=== WHAT THE EXERCISE ASKS ===
Using the email thread about a kunit test for decoding extended timestamps in ext4, explain in one to three sentences why its writer who says "I strongly believe that unit tests should be deterministic" sets non-deterministic tests apart from unit tests.

=== DOCUMENT PASSAGE ===
┄┄┄┄┄┄┄┄┄┄
Re: [PATCH linux-kselftest/test v2] ext4: add kunit test for decoding extended timestamps

From: Brendan Higgins <brendanhiggins@google.com>
To: "Bird, Timothy" <Tim.Bird@sony.com>
Cc: "Theodore Ts'o" <tytso@mit.edu>,
	Shuah Khan <skhan@linuxfoundation.org>,
	Iurii Zaikin <yzaikin@google.com>,
	"open list:KERNEL SELFTEST FRAMEWORK" 
	<linux-kselftest@vger.kernel.org>,
	linux-ext4@vger.kernel.org, adilger.kernel@dilger.ca,
	KUnit Development <kunit-dev@googlegroups.com>
Subject: Re: [PATCH linux-kselftest/test v2] ext4: add kunit test for decoding extended timestamps
Date: Thu, 17 Oct 2019 18:12:29 -0700	[thread overview]
Message-ID: <CAFd5g44txp2j9May1YD9rq6bcNnCx_JKNNmnsrr+JG+cTX0chg@mail.gmail.com> (raw)
In-Reply-To: <ECADFF3FD767C149AD96A924E7EA6EAF977D0023@USCULXMSG01.am.sony.com>

On Thu, Oct 17, 2019 at 3:25 PM <Tim.Bird@sony.com> wrote:
>
>
>
> > -----Original Message-----
> > From: Theodore Y. Ts'o on October 17, 2019 2:09 AM
> >
> > On Wed, Oct 16, 2019 at 05:26:29PM -0600, Shuah Khan wrote:
> > >
> > > I don't really buy the argument that unit tests should be deterministic
> > > Possibly, but I would opt for having the ability to feed test data.
> >
> > I strongly believe that unit tests should be deterministic.
> > Non-deterministic tests are essentially fuzz tests.  And fuzz tests
> > should be different from unit tests.
>
> I'm not sure I have the entire context here, but I think deterministic
> might not be the right word, or it might not capture the exact meaning
> intended.
>
> I think there are multiple issues here:
>  1. Does the test enclose all its data, including working data and expected results?
┄┄┄┄┄┄┄┄┄┄
=== RECORDED INFORMATION ===
same guess. This tests the slabs, the energies and that rule together, and says nothing of any one energy's accuracy. The simpler comparisons of rates that are given here weren't tested themselves, and neither they nor the methods' agreement should be read as a forecast of whether or where a film grows. Each surface is one small, ideal patch, which is taken to stay as it is. A rate is that of the most reactive site that was found, however scarce, so a face with few such sites can seem as reactive as one with many. Steps, grain boundaries, dirt, later reactions, the precursor's decomposition in the gas and the growth of nuclei are left out, so a ratio of first steps' rates isn't a film's selectivity."], "members": [{"member": "AcOH [acetic acid]", "note": "By r²SCAN+rVV10, on Ru(0001) the inhibitor stays, and on SiO₂ it stays. On Ru(0001) the acid may decompose far sooner than calculated, by a scission that wasn't searched. On SiO₂ heat removes a better-held molecule of the layer in about 10^1 s (C₂H₃O₂* + H* → AcOH, +1.7 eV), but that uses up the acidic H, and so only thins it. What that leaves can differ from the calculated gap. By rev-vdW-DF2 and optB88-vdW, on SiO₂ it is thinned by heat. By r²SCAN+rVV10, on Ru(0001) the precursor is taken up by reacting (Ru(EtCp)(dmpd) → C₁₄H₁₉Ru* + H*, by C–H scission), at under 10^-10 s⁻¹. On Ru(0001) that holds only if the H that it loses doesn't return, which is unlikely unless it reacts further, as the step is uphill in free energy even with that H gone as H₂. On SiO₂ the precursor is taken up by reacting (O–H* + Ru(EtCp)(dmpd) → O–Ru(EtCp)* + Hdmpd), at about 10^-8 s⁻¹. On SiO₂ some sorts of reaction weren't searched, and could be faster. Its calculated uptake is at least tenfold faster on SiO₂ by r²SCAN+rVV10. It's under 10^-4 s⁻¹ on both by r²SCAN+rVV10. Ru(0001) carries a layer of C₂H₃O₂ from AcOH, held by O–Ru bonds (AcOH → C₂H₃O₂* + ½ H₂). Of its reaction on Ru(0001): Its product has a RuC₁₄H₁₉ with no bond to the face or the layer. Whether that would stay wasn't calculated. SiO₂ carries a layer of C₂H₃O₂ from AcOH, held by O–Si bonds, in place of some of the face's OH (AcOH + OH* → C₂H₃O₂* + H₂O).", "r²SCAN+rVV10": -2.4}, {"member": "BuPO₃H₂ [butylphosphonic acid]", "note": "By r²SCAN+rVV10, on Ru(0001) the inhibitor stays, and on SiO₂ it stays. On Ru(0001) heat breaks up a better-held molecule of the layer in very roughly 10^2 s (PC₄H₁₁O₃* + PC₄H₁₀O₃* → P₂C₈H₁₉O₅* + H₂O*, +1.0 eV), though its fragments may rejoin. What that leaves can differ from the calculated gap. On Ru(0001) H₂ removes a better-held molecule of the layer in about 10^3 s (C₄H₁₀O₃P* + H₂ → BuPO₃H₂ + H*, +1.5 eV). What that leaves can differ from the calculated gap. On Ru(0001) the acid may decompose far sooner than calculated, by a scission that wasn't searched. By r²SCAN+rVV10, on Ru(0001) the precursor is taken up by reacting (Ru(EtCp)(dmpd) → C₁₄H₁₉Ru* + H*, by C–H scission), at under 10^-10 s⁻¹. On Ru(0001) part of that reaction's way has no calculated top, so the rate may be too high. On SiO₂ the precursor is taken up by reacting ([C₄H₉O₃P]H* + Ru(EtCp)(dmpd) → [C₄H₉O₃P]Ru(EtCp)* + Hdmpd, where the inhibitor's group is in square brackets), at very roughly 10^-2 s⁻¹. On SiO₂ the top is no saddle, so the rate is rough. On SiO₂ some sorts of reaction weren't searched, and could be faster. Its calculated uptake is at least tenfold faster on SiO₂ by all 3 methods. Ru(0001) carries a layer of PC₄H₁₀O₃ from BuPO₃H₂, held by O–Ru bonds (BuPO₃H₂ → PC₄H₁₀O₃* + ½ H₂). Of its binding on Ru(0001): The search met a form of the layer that lies 0.59 eV below the one that it was given, and its energies count from that. Of its reaction on Ru(0001): Its saddle wasn't followed down to the reactants and the products. Its way in between the inhibitors wasn't followed all the way from the gas, and may have a higher point. Its product has a RuC₁₄H₁₉ with no bond to the face or the layer. Whether that would stay wasn't calculated. The search met a form of the layer that lies 0.59 eV below the one that it was given, and its energies count from that. SiO₂ carries a layer of PC₄H₁₀O₃ from BuPO₃H₂, held by O–Si bonds, in place of some of the face's OH (BuPO₃H₂ + OH* → PC₄H₁₀O₃* + H₂O). Of its reaction on SiO₂: Its top is no saddle, but a structure with its reacting bonds held near the proposed lengths, since DFT's own scan from there met no smooth crest (a tenth of such scans rose by over 0.2 eV and then fell), so it's rough.", "r²SCAN+rVV10": -22.6, "rev-vdW-DF2": -23.9, "optB88-vdW": -24.5}, {"member": "BuSH [butanethiol]", "note": "By r²SCAN+rVV10, on Ru(0001) the inhibitor thins or decomposes, and on SiO₂ it reacts too slowly to stay. On Ru(0001) heat breaks up a better-held molecule of the layer in very roughly 10^-6 s (C₄H₉S* → C₄H₉* + S*, +0.3 eV), though its fragments may rejoin. What that leaves can differ from the calculated gap. By r²SCAN+rVV10, on Ru(0001) the precursor's uptake isn't known here. On SiO₂ the precursor is taken up by reacting (O–H* + Ru(EtCp)(dmpd) → O–Ru(EtCp)* + Hdmpd), at very roughly 10^-3 s⁻¹. On SiO₂ the top is approximate, so the rate is rough. Of its reaction on SiO₂: Its top is the highest structure on the lowest way through all that DFT's search calculated, and may be no true saddle."}, {"member": "Hacac [acetylacetone (enol)]", "note": "By r²SCAN+rVV10, on Ru(0001) the inhibitor stays unless it decomposes, and on SiO₂ it doesn't stay. On Ru(0001) H₂ removes a better-held molecule of the layer in about 10^1 s (C₅H₇O₂* + H₂ → Hacac + H* (one of its paths), +1.2 eV), which may only thin it, as it's crowded. What that leaves can differ from the calculated gap. On Ru(0001) no rate is given for the layer's loss by heat. On SiO₂ the inhibitor would react in about 10^3.6 s, so a longer dose or a slightly lower barrier would leave some of it. By r²SCAN+rVV10, on Ru(0001) the precursor is taken up by reacting (Ru(EtCp)(dmpd) → C₁₄H₁₉Ru* + H*, by C–H scission), at about 10^4 s⁻¹. On Ru(0001) that holds only if the H that it loses doesn't return. On SiO₂ the precursor is taken up by reacting (O–H* + Ru(EtCp)(dmpd) → O–Ru(EtCp)* + Hdmpd), at very roughly 10^-3 s⁻¹. On SiO₂ the top is approximate, so the rate is rough. Its calculated uptake is at least tenfold faster on Ru(0001) by all 3 methods. Ru(0001) carries a layer of C₅H₇O₂ from Hacac, held by C–Ru and O–Ru bonds (Hacac → C₅H₇O₂* + ½ H₂). Of its reaction on SiO₂: Its top is the highest structure on the lowest way through all that DFT's search calculated, and may be no true saddle.", "r²SCAN+rVV10": 7.1, "rev-vdW-DF2": 6.4, "optB88-vdW": 4.1}, {"member": "Si(nPr)(OMe)₃ [trimethoxy(propyl)silane]", "note": "By r²SCAN+rVV10, on Ru(0001) the inhibitor stays unless it decomposes, and on SiO₂ it reacts too slowly to stay. On Ru(0001) H₂ removes a better-held molecule of the layer in very roughly 10^-5 s (C₆H₁₅O₃Si* + H₂ → Si(nPr)(OMe)₃ + H*, +0.5 eV), which may only thin it, as it's crowded. What that leaves can differ from the calculated gap. On Ru(0001) each of its molecules keeps a reactive group on its Si, whose further reactions are left out. On Ru(0001) no rate is given for the layer's loss by heat. On SiO₂ the inhibitor would react in about 10^3.2 s, so a longer dose or a slightly lower barrier would leave some of it. By optB88-vdW, on SiO₂ it stays. By r²SCAN+rVV10, on Ru(0001) the precursor is taken up by reacting (Ru(EtCp)(dmpd) → C₁₄H₁₉Ru* + H*, by C–H scission), at about 10^4 s⁻¹. On SiO₂ the precursor is taken up by reacting (O–H* + Ru(EtCp)(dmpd) → O–Ru(EtCp)* + Hdmpd), at very roughly 10^-3 s⁻¹. On SiO₂ the top is approximate, so the rate is rough. Its calculated uptake is at least tenfold faster on Ru(0001) by all 3 methods. Ru(0001) carries a layer of SiC₆H₁₅O₃ from Si(nPr)(OMe)₃, held by C–Ru and O–Ru bonds (Si(nPr)(OMe)₃ → SiC₆H₁₅O₃* + ½ H₂). Of its reaction on SiO₂: Its top is the highest structure on the lowest way through all that DFT's search calculated, and may be no true saddle.", "r²SCAN+rVV10": 7.1, "rev-vdW-DF2": 8.1, "optB88-vdW": 10.7}, {"member": "SiMe₂(NMe₂)₂ [bis(dimethylamino)dimethylsilane]", "note": "By r²SCAN+rVV10, on Ru(0001)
┄┄┄┄┄┄┄┄┄┄
=== ANSWER FOR THIS EXERCISE ===
Non-deterministic tests are essentially fuzz tests, and fuzz tests should be different from unit tests.